## WHAT IS BEING ASKED
Do these statements agree with the text on MongoDB schema design? For each one, answer yes or no and quote the deciding words exactly.
1. When nested documents often need to be accessed without regard to their container, the advice is to nest them.
2. Child documents that are snapshots should be given a nested representation.
3. The size limit of a MongoDB document is 32MB.

## TEXT EXCERPT
Last Updated: February 25, 2016

MongoDB Schema Design: Embedded vs References

When designing schemas in Mongo DB, expecially the first times, a quick useful checklist to choose whether or not to use embedded documents in one-to-many relation.

So here is the checklist:

Type of query: ask yourself what could be the best model representation for the most frequent queries you'll need to do. Everytime I'll get the parent document I'll always (or really often) need all the child documents. Answer: Nested.
Data model lifecycle: think about the life cycle of the container document and its content: make sense that child documents will still have to exist when the parent document is deleted? If the answer is "no" nested is the way.
Snapshots: another reason that should affect your choice is the data you're representing and if the nested item is a snapshot of something happened at a given time. Suppose you're working with a "Receipt" object that contains a list of buyed products these will be copied as a nested documents in the receipt. You're storing an information related to a specific time like the product cost. So if your child documents are snapshot, pick a nested representation.
Direct access: how many times you need to easily access the nested document (without caring of its container). If you need this, go for a flat design with references.
Number of nested object: a MongoDB document has a size limit of 16MB (quite big amount of data). If your subcollection can growth without limits go flat.

Rule of thumb: if the amount of data to transfer doesn't affect your client experience and the number of subdocuments has a numerical limit, go nested, otherwise flat.

Thanks to Gabriele Lana for sharing this with me :)

## INFORMATION SHOWN

Calculations on boron on the phosphorus site in zinc-blende indium(III) phosphide (1×10²⁰ cm⁻³ of defects in the -2 charge state, neglecting phonon-carrier scattering) with r2SCAN + T-matrix and Boltzmann transport (remark: this method missed its lab check on dopants that give free carriers; the defect's scattering is probably a little low) yield a κ<sub>ph</sub> at 300 K for a 20 nm phonon-boundary scattering length of 4.05 W/mK, a κ<sub>ph</sub> at 300 K for a 100 nm phonon-boundary scattering length of 9.76 W/mK and a κ<sub>ph</sub> at 300 K for a 1000 nm phonon-boundary scattering length of 22.5 W/mK.

With HSE06 (partly with r2SCAN force constants) + T-matrix and Boltzmann transport, we obtain for hafnium on the gallium site in zinc-blende gallium(III) phosphide (1×10²⁰ cm⁻³ of defects in the +1 charge state, neglecting phonon-carrier scattering) (remark: the same calculation in r2SCAN missed its lab check on dopants that give free carriers; from a small supercell, whose images affect the defect strongly) a lattice thermal conductivity at 300 K with defect scattering from the mass difference only of 39.8 W/mK.

Calculations on silicon on the hafnium site in monoclinic hafnium dioxide (neutral, Si relaxed off the site, 1e20 defects/cm³, axes a < b < c) with PBEsol (partly with r2SCAN force constants) + T-matrix and Boltzmann transport (remark: the same calculation in r2SCAN missed its lab check; the host's anharmonic force constants fit less well than usual; rough, as an atom is too loosely held to be harmonic) yield a lattice thermal conductivity along the a axis at 300 K of 7.16 W/mK, a lattice thermal conductivity along the b axis at 300 K of 8.70 W/mK and a κ<sub>lat</sub> normal to the ab plane at 300 K of 6.43 W/mK.

With HSE06 (partly with r2SCAN force constants) + T-matrix and Boltzmann transport, we obtain for oxygen on the phosphorus site in zinc-blende aluminium phosphide (off-centre O configuration, q = -1, n<sub>def</sub> = 1 × 10^20 cm^-3, phonon–electron scattering omitted) (remark: the same calculation in r2SCAN missed its lab check on dopants that give free carriers; the defect's scattering is probably a little low) a κ<sub>ph</sub> at 300 K for a 20 nm phonon-boundary scattering length of 9.78 W/mK, a κ<sub>ph</sub> at 300 K for a 100 nm phonon-boundary scattering length of 18.5 W/mK and a κ<sub>ph</sub> at 300 K for a 1000 nm phonon-boundary scattering length of 31.6 W/mK.

Calculations on interstitial Al in wurtzite GaN (P63mc) (charge +3, no free-carrier scattering, 1e20 defects/cm³) with r2SCAN + T-matrix and Boltzmann transport (remark: this method missed its lab check on dopants that give free carriers; the defect's scattering is probably a little low) yield a 300 K lattice thermal conductivity k<sub>⊥c</sub> of 77.3 W/mK and a lattice contribution to the thermal conductivity in the c direction at 300 K of 75.4 W/mK.

Computed values

γ-InSe (R3m), interstitial H / r²SCAN+rVV10 with HSE06 band edges (remark: a lower state may be missing) / most positive stable charge: 1 e / lowest stable charge state: -1 e
elemental silicon, Zn–F defect pair (Zn_Si–F_i), charge -1, C1 symmetry, local vibrational mode: the only one, mainly a stretch of Si-F / HSE06 at r²SCAN's lattice / vibrational wavenumber in the harmonic approximation using a cell with 64 sites and a single k point: 793 cm⁻¹
clean α-Al2O3(0001) surface, surface Al atom (bonded to 3 O, and to N of the adsorbate; 0.3 Å above the adsorbate-free surface's top heavy atom; one of 3 alike) beside intact adsorbed W(NtBu)2(NMe2)2, areal coverage of 0.73 per square nanometer / r²SCAN on r²SCAN+rVV10 geometries / ground-state partial charge on Al from Bader analysis: 2.46 e / final-state partial charge on Al from Bader analysis, including the charge of the core hole: 2.92 e / max–min spread in initial-state Al 2p3/2 chemical shifts among like atoms: 0.49 eV
Mo(110) slab with a p(2×1) array of O adatoms in threefold-coordinated hollows (½ monolayer), B atom (in BH2; bonded to 2 H, and to O of the surface) of reacted B2H6 (split into B2H5 (on Mo and O) and H (on Mo)), areal coverage of 0.89 per square nanometer / r²SCAN ΔSCF on r²SCAN+rVV10 geometries (remark: its lab check passed, but had no case like this; other products may be lower) / B 1s XPS peak position on a Fermi-referenced binding-energy scale calibrated with one measured line: 189.80 eV
an isolated pair of neutral P and S atoms, lowest electronic state found, head-on collision, by centre-of-mass energy / scalar-relativistic CCSD(T) (remark: not checked against measurements) / turning-point distance for a collision energy of 1 eV: 1.499 Å / turning-point distance for a collision energy of 3 eV: 1.450 Å / turning-point distance for a collision energy of 10 eV: 1.337 Å / turning-point distance for a collision energy of 30 eV: 1.166 Å / turning-point distance for a collision energy of 100 eV: 0.902 Å / turning-point distance for a collision energy of 300 eV: 0.638 Å
(22-45) twinning boundary in the WC-type phase of MoP / r2SCAN / shortest molybdenum-molybdenum distance: 2.82 Å / min. Mo-P interatomic distance, d_min: 2.33 Å / shortest phosphorus-phosphorus distance: 2.42 Å
decomposition of adsorbed Ta(CH3O)3(NH) to adsorbed Ta(CH3O)3N and adsorbed H on the nitrogen-terminated (10-11) face of ε-TaN / rev-vdW-DF2 / N-H separation at the saddle point for the dissociating bond: 1.45 Å / abs(ν_imag) at the TS, rigid slab: 1376 cm⁻¹ / net adsorbate charge at the transition state from Bader analysis: -0.88 e / ZPE correction to the forward barrier: -0.16 eV
polar orthorhombic Hf0.5Zr0.5O2 (space group 29) with a cation-site Ti fraction of 6.25%, on a (001) polar-phase template at -2% epitaxial strain, in its own energetically favored orientation, one Hf15Zr15Ti2O64 quasirandom configuration / r²SCAN+rVV10 (remark: not checked against measurements) / shortest pseudocubic lattice parameter: 4.918 Å / intermediate pseudocubic lattice parameter: 5.138 Å / longest edge of the pseudocubic cell: 5.259 Å
reaction cod* → cyclo[CH2CH2CHCHCH2CHCHCH]* + H* on Rh(211), cod: 1,5-cyclooctadiene / optB88-vdW//rev-vdW-DF2 (remark: the same calculation in rev-vdW-DF2 missed its lab check) / Ea from the adsorbed reactant: 0.43 eV / apparent activation barrier, referenced to the gas-phase reactant: -2.26 eV
reaction Ru(cymene)(chd)* → Ru(cyclo[C(CH(CH3)2)CHCHC(CH2)CHCH])(chd)* + H* on Ru(0001) precovered with 5.0 H per nm², 1.59 nm² cell, chd: 1,3-cyclohexadiene, cymene: p-cymene / optB88-vdW//rev-vdW-DF2 (remark: the same calculation in rev-vdW-DF2 missed its lab check on clean surfaces' barriers; the search may have missed a lower arrangement of the layer) / Ea from the adsorbed reactant: 0.42 eV / coverage-induced shift of the transition-state energy from its clean-surface value, both relative to the gas phase: 0.09 eV
AlN(0001) with 0.75 ML NH2 and 0.25 ML NH3 on the surface Al atoms, after the reaction N-H* + MoCl5 → N-MoCl4* + HCl, reaction MoCl4* + H2 → MoHCl3* + HCl, 10 Pa gas pressure, 1.00 nm² cell / transition-state theory on rev-vdW-DF2//r²SCAN+rVV10 (remark: not checked against measurements; the polar slab has an unscreened field; the precursor's own reaction is doubtful) / Arrhenius activation energy of the surface reaction starting from the adsorbed state at 250 °C: 1.27 eV / common logarithm of the forward reaction rate coefficient (per second, from the adsorbed state) at 250 °C: -2.0 / log10 kr (reverse reaction, kr in s⁻¹) at 250 °C: 6.4 / Arrhenius desorption energy E_des of the gaseous product, T = 250 °C: 0.37 eV / common logarithm of k_des in s⁻¹ for the volatile product at 250 °C: 11.6 / log10 of the reactive uptake coefficient at 250 °C: -14.9
the reaction MoNCl* → MoN* + Cl* on Mo/N-terminated β-Mo2N(001) / harmonic transition-state theory on rev-vdW-DF2 (remark: this method missed its lab check on barriers; the saddle has no imaginary mode on a rigid slab) / base-10 logarithm of the forward reaction rate constant in s⁻¹ at 200 °C: 5.1 / base-10 logarithm of the forward reaction rate constant in s⁻¹ at 300 °C: 6.5 / base-10 logarithm of the forward reaction rate constant in s⁻¹ at 400 °C: 7.4 / log10 kb (s⁻¹ per site, unit coverages) at 300 °C: 11.6
diamond (100) surface, initially bare with (2×1) symmetric dimers, with 23.7 × 10¹⁴ H atoms/cm² adsorbed, simulation cell with a 1.01 nm² cross-section parallel to the surface / HSE06//r²SCAN+rVV10 (remark: a rebuilt layer, which a real surface needn't reach; r2SCAN+rVV10 missed its lab check on level shifts; r2SCAN+rVV10's magnetism here may be an artefact) / valence band edge of the slab, referenced to the vacuum level: -4.66 eV / conduction band minimum of the slab relative to vacuum: -0.59 eV
Si(001)-(2×1):Cl with a single P atom directly beneath the reaction site, reaction SiH4(g) + Cl* → H* + SiH3Cl(g) (exchange with a surface group; the two bonds swap partners) at a surface Si atom, cell cross-section 2.36 nm² parallel to the surface / HSE06-D3(BJ)//r²SCAN+rVV10 (remark: not checked against measurements; its electronic state is in doubt) / activation energy with respect to the adsorbed reactant: 1.56 eV / apparent barrier referenced to separated reactants: 1.39 eV / Eb,rev referenced to the adsorbed products: 1.25 eV
clean platinum (111) surface, inhibitor layer of trimethoxy(propyl)silane (bound by Si(nPr)(OMe)3 → SiC6H15O3* + ½ H2), 1.67 nm² slab cell, inhibitor loading 0.6 molecules/nm² / r²SCAN+rVV10 / surface work function: 4.55 eV
Th at the coincidence interface of Ir(111) with TiN(001), one solute atom per 1.02 nm², matched at 16:11 surface cells, rotated by 4.3°, TiN strained by 3.6% and 0.3% / r2SCAN (remark: this method missed its lab check; an idealized interface, with no sites tried inside the TiN) / Rice-Wang change in work of separation per solute atom, solute on the TiN fracture surface (negative if embrittling): 3.03 eV / change in Griffith work of interfacial separation due to the solute, per unit area, solute on the TiN free surface after cleavage: 0.47 J/m²
α-quartz silicon dioxide (P3_221, #154), Hf–H defect pair (Hf_Si–H_i), charge +1, atom: O with 1 H at 1.00 Å, 1 Si at 1.71 Å and 1 Hf at 2.09 Å, 1.0 Å from the defect / HSE06 ΔSCF on r²SCAN geometries (remark: such values missed their lab check) / O 1s core-level shift (CLS) referenced to the ideal bulk crystal: 3.14 eV
barium-doped Hf0.5Zr0.5O2 in the polar Pca2_1 phase, Ba on 3.12% of cation sites with compensating V_O on 1.56% of O sites, (001) film, +1% biaxial strain, Zr16Hf15BaO63 SQS cell, single domain, axis 1 = long axis, axis 3 ∥ P (fluorite reference) / LDA (remark: not checked against measurements) / piezoelectric strain coefficient d33,f of a clamped thin film, normal to the film plane: -5.43 pm/V
a-Ga-Zn-O (cation ratio Ga:Zn = 2:1), O atom (bonded to 2 Ga and 1 Zn; 3.34 Å from the defect) at an O vacancy (charge 0; the missing O was bonded to 2 Ga and 1 Zn; nearest metals Ga at 1.5 Å, Ga at 1.7 Å, Zn at 2.2 Å, Ga at 3.2 Å and Ga at 3.3 Å) / LAK on r²SCAN geometries (remark: such values missed their lab check; a learned potential made the glass; the sign means little, as η is near 1) / C_Q(¹⁷O): -3.31 MHz
hydrogenated amorphous silicon nitride (SiN:H) with 20% H (modelled as Si44N62H26), one He atom, at one cell's lowest site, centred 2.11 Å from the nearest atom of the undisturbed glass, closest contact He to H 2.13 Å / r²SCAN+rVV10 (remark: not checked against measurements; the glass is a bond-switching model) / binding energy of the dissolved species in the host (free gas as zero, negative if bound): 0.05 eV / ZPE correction to the solution energy: 0.03 eV
amorphous InGaZnO4 with 6.9 OH per nm², surface In atom (bonded to 4 O, and to Cl of the adsorbate; 1.3 Å below the adsorbate-free surface's top heavy atom) beside intact adsorbed TiCl4, coverage 0.86 per nm² / HSE06 ΔSCF on r²SCAN+rVV10 geometries (remark: its lab check passed, but had no case like this; one small patch, and a learned potential made the glass; the surface is metastable, as it has a lower form; its calibration, in a metal, may not carry over; a bond of the surface opens) / In 3d5/2 core-electron binding energy (CEBE) from the adsorbate-free substrate's vacuum level on a scale anchored to one measured line: 449.82 eV
a-HfO2 (6.7 OH/nm²), inhibitor layer of ethanethiol (bound by EtSH + OH* → C2H5S* + H2O), cell footprint 1.19 nm² / HSE06-D3(BJ)//r²SCAN+rVV10 (remark: r2SCAN+rVV10 missed its lab check on layers' densities and losses; one patch of a glass that a learned potential made) / mean reaction energy of the molecules added between 0 and 0.8 per nm²: -0.23 eV / mean reaction energy of the molecules added between 0.8 and 1.7 per nm²: -0.22 eV / mean reaction energy of the molecules added between 1.7 and 2.5 per nm²: -0.25 eV / mean reaction energy of the molecules added between 2.5 and 3.3 per nm²: -0.06 eV / mean reaction energy of the molecules added between 3.3 and 4.2 per nm²: 0.35 eV
aqueous Ga(OH)2(H2O)-AsH2 + H3PO4 reaction (Ga–As cleavage, GaAs cluster model), 1 M etchant, 3 more waters treated explicitly, bond from the metal to the incoming group forms first / ωB97M-V/SMD//B3LYP-D4 (remark: this method missed its lab check; the change with temperature is unreliable; the metal has fewer neighbors than in many solids, so may react far more easily than its film; the metal may hold too few waters; ωB97M-V's barriers on metals are below measured ones) / effective activation Gibbs energy at 80 °C (maximum rise above the lowest preceding minimum, reactants included): 73.5 kJ/mol / log10 k (Eyring, per bond, k in s⁻¹, 80 °C, 1 M etchant): 2.0 / effective activation Gibbs energy at 160 °C (maximum rise above the lowest preceding minimum, reactants included): 74.3 kJ/mol / log10 k (Eyring, per bond, k in s⁻¹, 160 °C, 1 M etchant): 4.0
clean copper (111) surface, trichloro(propyl)silane adsorbed, cell footprint 0.88 nm² / optB88-vdW//r²SCAN+rVV10 (remark: not checked against measurements) / molecular E_ads, negative for exothermic adsorption: -0.75 eV
(0001) surface of β-Si3N4 with NH2 and NH coverages of 6.0 and 6.0 nm⁻², Si atom (in C5H13O2Si; bonded to 2 O and C, and to N of the surface) of the adsorbed product of the step N-H* + Si(nPr)(OMe)3 → N-Si(nPr)(OMe)2* + MeOH, areal coverage of 0.67 per square nanometer / HSE06 ΔSCF on r²SCAN+rVV10 geometries (remark: its lab check passed, but had no case like this; the product may have lower forms) / Si 2p3/2 core-electron binding energy (CEBE) from the adsorbate-free substrate's vacuum level on a scale anchored to one measured line: 105.61 eV / Si 2p3/2 chemical shift referenced to the substrate's own Si 2p3/2 line: 0.93 eV
V_O–2H complex near the interface of a-HfO2 on a-In2O3, 1.0 angstroms inside the HfO2 (amorphous) from interface 1 / r2SCAN (remark: one site in one model; a lower structure may be missing; not checked against measurements) / binding energy of 2 H relative to free atoms (positive = bound), in charge state +2 before and after: 5.46 eV
Pca21-phase Hf0.5Zr0.5O2 doped with 6.25% Al and 6.25% Sc (cation-site basis) and containing 3.12% compensating O vacancies (O-site basis), fully relaxed, one Hf14Zr14Al2Sc2O62 special quasirandom structure (SQS), single-domain, x_1 along the long axis and x_3 along P, with P referenced to fluorite / LDA (remark: not checked against measurements; a more distorted form of the stress-free polar phase is lower) / stiffness matrix element C44: 69 GPa / stiffness matrix element C55: 66 GPa / stiffness matrix element C66: 109 GPa
substitutional B on one Al site 5.3 Å below the Al-terminated Al3Ta(110) surface / RPBE on rescaled rev-vdW-DF2 geometries (remark: the same calculation in rev-vdW-DF2 missed its lab check on pure metals) / energy change on replacing one aluminum atom with boron drawn from gaseous BH3 less 3/2 H2, the removed atom going to solid aluminum: 1.43 eV
polar orthorhombic (Pca21) ZrO2 with La on 6.25% of the cation sites, Ti on 3.12% of the cation sites and compensating vacancies on 1.56% of the O sites, stress-free, one quasi-random Zr29La2TiO63 cell / r²SCAN+rVV10 (remark: not checked against measurements) / ε∞ (mean): 5.06
single Mo atom adsorbed on monolayer 1T-SnS2 / transition-state theory on r²SCAN+rVV10 (remark: this method missed its lab check on barriers; may depend on the cell and k-mesh; assumes that the spin changes freely along the path; functionals disagree on its spin; the prefactor is assumed, and may be tenfold off) / single-path hopping rate in the most favorable direction at 25 °C: 2.7e-21 s⁻¹ / single-path hopping rate in the most favorable direction at 100 °C: 1.7e-14 s⁻¹ / single-path hopping rate in the most favorable direction at 250 °C: 1e-06 s⁻¹ / single-path hopping rate in the most favorable direction at 400 °C: 0.023 s⁻¹
gas-phase reaction SiH2Cl2 → SiHCl2 + H / ωB97M-V//PBE0-D3(BJ) (remark: not checked against measurements) / reaction enthalpy at 298 K: 385.5 kJ/mol
interstitial H in a stack of amorphous HfO2 and amorphous SiO2 between TiN(001) electrodes with 1.7 more O per nm², 10.4 Å from the electrode's outer plane at interface 2 (with the amorphous SiO2) and 0.5 Å from the boundary between the oxides, in the amorphous SiO2, 8.6×10¹³ per cm² / LAK (remark: one site in one model) / electrons donated by the defect to the electrode (Bader): -0.52 / hydrogen Bader charge: -0.74 e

## ANSWER TO THE EXERCISE
1. No: "If you need this, go for a flat design with references."
2. Yes: "if your child documents are snapshot, pick a nested representation"
3. No: "a MongoDB document has a size limit of 16MB"